The records below should be set down in full, please, without any change.

+++

Calculated properties

r²SCAN gives Sc4Ir7Si6 (Im-3m) a ρ_calc of 10.90 g/cm³, an energy relative to the most stable decomposition products of -29 meV/atom, a cohesive energy of 6.64 eV atom⁻¹ and a D(EF) of 0.37 per eV per atom. r²SCAN predicts that BaAl2H8 (R-3m) has a G-modulus of 12 GPa and a Young's modulus E of 31 GPa. r²SCAN gives Na4LiH5 (Immm) an average energy required to remove all H2 of 1.30 eV per molecule and a theoretical weight loss on complete H2 release of 4.85 %. r²SCAN predicts that the (101) surface of Fe8Pt (I4/mmm) has a surface energy σ of 2.33 J m-2.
DFT results

[DFT-PBE] hexagonal Fe1 Pt1 Sb1 in P-62m: average volume per atom = 17 Å^3/atom
[SevenNet-0 (machine-learned potential)] Ca2HfMnBi4 in P-4m2, -0.75% biaxial strain in the (001) plane: average volume per atom = 29 Å^3/atom
[MACE-MPA-0 (machine-learned potential)] tetragonal Co1 Fe6 Ni1 in P4/mmm: average volume per atom = 12 Å^3/atom
[MACE-MPA-0+D3(BJ) (machine-learned potential)] tetragonal yttrium tantalate in I-4m2, +0.8% isotropic strain within the (001) plane: average volume per atom = 15 Å^3/atom [observed: unstrained YTaO4 (P2/c): volume 12.21 Å³/atom (diffraction)]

+++

OUTPUT OF THE TASK ▸
Calculated properties

r²SCAN gives Sc4Ir7Si6 (Im-3m) a ρ_calc of 10.90 g/cm³, an energy relative to the most stable decomposition products of -29 meV/atom, a cohesive energy of 6.64 eV atom⁻¹ and a D(EF) of 0.37 per eV per atom. r²SCAN predicts that BaAl2H8 (R-3m) has a G-modulus of 12 GPa and a Young's modulus E of 31 GPa. r²SCAN gives Na4LiH5 (Immm) an average energy required to remove all H2 of 1.30 eV per molecule and a theoretical weight loss on complete H2 release of 4.85 %. r²SCAN predicts that the (101) surface of Fe8Pt (I4/mmm) has a surface energy σ of 2.33 J m-2.
DFT results

[DFT-PBE] hexagonal Fe1 Pt1 Sb1 in P-62m: average volume per atom = 17 Å^3/atom
[SevenNet-0 (machine-learned potential)] Ca2HfMnBi4 in P-4m2, -0.75% biaxial strain in the (001) plane: average volume per atom = 29 Å^3/atom
[MACE-MPA-0 (machine-learned potential)] tetragonal Co1 Fe6 Ni1 in P4/mmm: average volume per atom = 12 Å^3/atom
[MACE-MPA-0+D3(BJ) (machine-learned potential)] tetragonal yttrium tantalate in I-4m2, +0.8% isotropic strain within the (001) plane: average volume per atom = 15 Å^3/atom [observed: unstrained YTaO4 (P2/c): volume 12.21 Å³/atom (diffraction)]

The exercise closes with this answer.